Re-visiting some of the photographs we had seen in collections in the archives a couple of weeks ago was useful, both for reminding us of images we liked and for triggering a discussion on which photos were effective in telling a story of the past. Everyone seemed drawn to a different style of photo and it gave us a sense that there were many ways to take a documentary photo and many different styles to consider when trying to capture something that may tell us things in the future. We considered landscape photos (Warwickshire Photographic Survey), posed studio photos (Dyche Collection), school photos (Waverley School Collection), photos taken by charities working with poor children in early 1900s and more contemporary photographs by Vanley Burke and George Hallett. The focus for the workshop was thinking about how we could capture our own documentary photos for the project and how to select the right photo that would say something about the contemporary life of young people. We had a good discussion on whether posed or natural photos were more effective as documentary photos and which of these styles would tell more about the lives of young people in Birmingham now.
There was just time to practice taking a few photos in the playground and around school and to have a chat about photography permission forms before our session came to an end.
With half term next week, the idea is that the young people on the project will have some time to start documenting their lives through photography, where they go, who they hang out with, what sports, clubs and activities they do, what it’s like living in their house, down their street, in that area of the city. Keep a look out for the results…..
I was lucky enough to work with four groups of Year 8 students from Waverley and Four Dwellings Schools to help them begin to be storytellers and talk about different aspects their lives and to explore what kinds of things they’d like to record for the Children’s Lives exhibition at Birmingham Museum & Art Gallery.

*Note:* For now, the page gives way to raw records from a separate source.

Hf₂Rh₄Pt₂B (#139) was studied in r2SCAN meta-GGA, where its Re(ε) at 633 nm equals 8.1 and its absorptive part ε_2 of the complex permittivity for 633 nm light equals 22.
compound & space group & theory & result \\
\hline
Cd(OH)Cl (cadmium chloride hydroxide) & No. 186 & r²SCAN+rVV10 & mean Bader basin volume (Cd) 15.2 Å³; mean Bader basin volume (O) 15.0 Å³; mean Bader basin volume (H) 2.2 Å³; mean Bader basin volume (Cl) 26.4 Å³ \\
CaLaCuS3 & Pnma & r²SCAN & mean Bader basin volume (Ca) 13.6 Å³; mean Bader basin volume (La) 20.6 Å³; mean Bader basin volume (Cu) 13.0 Å³; mean Bader basin volume (S) 26.7 Å³ \\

Computed values

When a Ga atom (bonded to 6 O; to 5 O without the defect; 3.61 Å from the defect) at an O vacancy (charge 0; the missing O was bonded to 3 In and 1 Zn; nearest metals In at 1.5 Å, In at 2.0 Å, In at 2.4 Å, Zn at 2.5 Å and Zn at 3.1 Å) in amorphous InGaZnO4 is calculated with DFT-r2SCAN (remark: not checked against measurements; a learned potential made the glass; with the core hole its sign may differ), the initial-state Ga 1s binding-energy shift (relative to its element's mean in the defect-free film) is 0.08 eV and the initial-state Ga 1s binding-energy shift (relative to the same atom without the defect) is -0.21 eV.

Computed values

wurtzite ZnS (P6_3mc) / PET-MAD-S 1.6+D3(BJ) (machine-learned potential) / mean atomic volume 19 Å³ per atom [measured: volume = 19.81 Å³/atom (diffraction)]
body-centered tetragonal Sn (I4/mmm) / MACE-MPA-0 (machine-learned potential) (remark: doubtful: it relaxed to a cell whose proportions differ from the given one's by over 8%) / mean atomic volume 27 Å³ per atom [measured: volume = 29.51 Å³/atom (diffraction)]
monoclinic CaGa4O7 (calcium gallium oxide) (C2/c) / MACE-MPA-0+D3(BJ) (machine-learned potential) / mean atomic volume 14 Å³ per atom [measured: volume = 13.36 Å³/atom (diffraction)]
GaSc3N4 (Cm) / DFT (PBE) / mean atomic volume 13 Å³ per atom
orthorhombic Ga (Cmce) / DFT-LDA / mean atomic volume 19 Å³ per atom [measured: volume = 19.47 Å³/atom (diffraction)]
tetragonal ordered Sr0.5Ca0.5Zr0.5Ti0.5O3 (I-4) / r2SCAN+D3(BJ) / mean atomic volume 12 Å³ per atom
tetragonal Ca3Zn3B2N6 (I4mm) / DFT (PBE) / mean atomic volume 13 Å³ per atom
monoclinic SiC (P2_1) / GFN1-xTB (tight binding) / mean atomic volume 12 Å³ per atom [measured: SiC (R3m): volume = 10.34 Å³/atom (diffraction)]
trigonal NaCaLaI6 (sodium calcium lanthanum iodide) (P312) / DFT (PBE) / mean atomic volume 44 Å³ per atom
orthorhombic Si2As2O (Cmc2_1) / MACE-MPA-0 (machine-learned potential) / mean atomic volume 21 Å³ per atom
orthorhombic ordered Sn0.25Ge0.25Si0.5O2 (Pmmm) / rigid-ion Morse (force field) / mean atomic volume 9 Å³ per atom
tetragonal ordered K1.5Na0.5Se (P-4m2) / DFT-LDA / mean atomic volume 32 Å³ per atom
Simulation summary

Formula; Case; Functional; Remark; Calculated Γ-point band gap of the cell before the molecule is introduced [eV]; Calculated Γ-point band gap of the supercell in the pre-reaction complex [eV]; Calculated cell bandgap at the Γ point after the reaction [eV]
hydrogenated amorphous silicon carbonitride (SiCN:H) with 39% H (modelled as Si36N22C28H54); reaction Si-N + HF → Si-F + H-N of one molecule with one Si-N bond, at one 1.72 Å bond picked as typical, with the attacked Si bonded to 3 N and 1 C, and the leaving N to 1 H and 2 Si at angles of 118° and 128° to the bond; PBE0-D3(BJ) on r2SCAN+rVV10 geometries; the glass is a bond-switching model; 5.67; 5.70; 5.74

I found the young people in both settings to be very open, funny and confident in telling us their stories even though for three of the groups we had never met before! During the session the students were asked to describe and talk about what they did after school, what their bedrooms were like and to share with each other their most precious objects and what they did to escape into their imaginations.
What came across was how much technology is a part of their lives and a tool for their continuing friendships out of school and how important their families were to them. It’s going to be very exciting finding out what stories make it to the exhibition and how the young people will respond to becoming archivists and part of the archives themselves!
Juliet Fry, Head of Projects at The Play House
On their first visit to meet the team at Birmingham Central Library, the school groups were also able to visit Birmingham Museum & Art Gallery, to see where their section of the exhibition will be displayed.
Pupils from Four Dwellings High School at Birmingham Museum
The visit went really well for each group. Andy Horn, Exhibitions Manager at the Museum, kindly offered us his time, even though he was extremely busy (huge thanks Andy!). The school groups learned from Andy about the process of planning, interpreting, developing and creating exhibitions. We were lucky enough to visit just as the recent Home of Metal exhibition was being taken down so the pupils got to see a side of Museum life that they wouldn’t normally see – there’s more to it than just hanging nice paintings!
Pupils from Waverley School at Birmingham Museum
The two schools were visiting at different times but by chance the pupils from Four Dwellings arrived earlier than expected while Waverley School and the Project Team were in the Museum. As a result, both schools were able to see and meet each other – though brief – much earlier than it was thought possible. A very positive outcome of the day!
The day was immensely successful. Not everything happened the way we expected. And we certainly had to think on our feet. But pupils from both Schools were absolutely awesome! A delight!
We look forward very much to continuing this work!!!